_WORK TO BE COMPLETED_.
Starting at the line that has "Within DFT-PBEsol, Ba2Ca2PBiS" and stopping after the line that has "Within r2SCAN+rVV10, Pt3NiTe8", reproduce the listing below exactly; omit everything else.

_LISTED RECORDS_.
DFT results

Within WC, CaWS4 in P2/c is found to have a m$_e$* of 1.17 m0.
Within DFT-r2SCAN, TaMn$_2$In in P4/mmm, no. 123 (spins alternating (110) planes) is found to have a net magnetic moment μ of 0.0 Bohr magnetons per atom.
Pt$_2$GaS$_3$ in Cm, no. 8 was studied in MACE-MPA-0 (machine-learned potential), where its mean atomic volume equals 19 Å^3/atom.
When Sr2FeO4 (I4/mmm) is measured, the ordered moment is 3.5 μB (for Fe, the largest in a cycloid that falls to 1.9 μB, at 1.8 K, by neutron diffraction, on a powder). Within DFT-HSE06, Sr2FeO4 in I4/mmm (spins up-up-down-down) is found to have a largest local magnetic moment (spin contribution) of 3.564 Bohr magnetons.
TiPt2S2Se4 in Cm (+3% shear strain between [100] and [010]) was studied in HSE06+D3, where its calculated VBM–CBM gap equals 1.0 eV.
Within BLYP, MgGa$_2$GeO$_6$ in R$\bar{3}$, no. 148 is found to have a mean atomic volume of 11 Å^3/atom.
Within SevenNet-0 (machine-learned potential), InAuSb in F-43m is found to have a polycrystalline P-wave velocity of 2.340 km/s, a transverse elastic wave velocity in the polycrystal of 0.390 km/s and a θ$_D$^el of 44.82 K.
Ru$_2$MoNiAl$_4$ in P4mm, no. 99 was studied in DFT-r2SCAN, where its formation energy from the elements equals -0.6 eV per atom.
Within DFT-r2SCAN, AuZn$_5$ in F$\bar{4}$3m, no. 216 is found to have a mean atomic volume of 15 Å^3/atom.
InScN$_2$ in P3m1, no. 156 was studied in DFT-PBEsol (remark: doubtful), where its static k value equals 38.
SiSb2Te4 in R-3m (R-3m order with 20% unlike pairs) was studied in DFT (LDA) (remark: doubtful: it includes the strain energy of another functional's geometry), where its formation energy from the elements equals 0.0 eV per atom.
scheelite-type barium molybdate(VI) in I4$_1$/a, no. 88 (-1.5% biaxial strain in the (001) plane) was studied in DFT-HSE06, where its relative change in the (001) interplanar spacing equals 1.529 %.
When unstrained LiLa2RuO6 (P21/c) is measured, the volume is 12.20 Å³/atom (diffraction). Within DFT-HSE06, LiLa$_2$RuO$_6$ in C2/m, no. 12 (-1.2% biaxial strain in the (001) plane) is found to have a mean atomic volume of 12 Å^3/atom.
Within BEEF-vdW, Nb$_2$Ru$_3$IrCo$_2$ in Pmm2, no. 25 (at 15 GPa) is found to have an electronic DOS in a window of about ±0.2 eV centered on the Fermi energy of 0.970 states/eV per atom.
TlAlPAs in Cm, no. 8 was studied in MACE-MPA-0 (machine-learned potential), where its formation energy from the elements equals -0.2 eV per atom.
Measurements on TiS2 (A (low-temperature solid), P-3m1) find a formation enthalpy of -407.1 kJ/mol (298 K). Within HSE06+D3(BJ), titanium disulphide in P6$_3$/mmc, no. 194 (remark: doubtful: it includes the strain energy of another functional's geometry) is found to have a formation energy from the elements of -1.4 eV per atom.
Si$_3$Ge$_7$ in I$\bar{4}$m2, no. 119 (+2.4% uniaxial strain along [100]) was studied in GFN1-xTB (tight binding), where its calculated VBM–CBM gap equals 0.0 eV.
Within HLE17, Rb3SiTe3 in C2/m (on the lattice of K3SiTe3) is found to have a calculated VBM–CBM gap of 2.2 eV.
MnCo$_7$ in I4/mmm, no. 139 was studied in PET-OMat-S (machine-learned potential) (remark: without LO-TO splitting), where its top zone-centre optical mode equals 274 1/cm.
Within DFT-PBEsol, Ba2Ca2PBiS in I4mm is found to have a formation energy from the elements of -1.3 eV per atom.
Within r2SCAN+rVV10, Pt3NiTe8 in R-3m (remark: doubtful: it includes the strain energy of another functional's geometry) is found to have a formation energy from the elements of -0.4 eV per atom.
Within SevenNet-0 (machine-learned potential), Ca$_2$TaIr$_4$Si$_3$ in P$\bar{4}$m2, no. 115 is found to have a C$_{44}$ of 37.13 GPa, a ν (Hill average) of 0.395, a polycrystalline P-wave velocity of 4.554 km/s, a transverse elastic wave velocity in the polycrystal of 1.898 km/s and a θ$_D$^el of 245.1 K.
Within DFT-PBEsol, Pd$_8$TeS in P$\bar{4}$, no. 81 is found to have a mean atomic volume of 16 Å^3/atom.
Pb$_3$Zn$_5$S$_8$ in P3m1, no. 156 (on the lattice of Pb3Cd5S8) was studied in DFT-r2SCAN, where its calculated VBM–CBM gap equals 0.6 eV.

_RESPONSE FOR THIS EXERCISE_.
Within DFT-PBEsol, Ba2Ca2PBiS in I4mm is found to have a formation energy from the elements of -1.3 eV per atom.
Within r2SCAN+rVV10, Pt3NiTe8 in R-3m (remark: doubtful: it includes the strain energy of another functional's geometry) is found to have a formation energy from the elements of -0.4 eV per atom.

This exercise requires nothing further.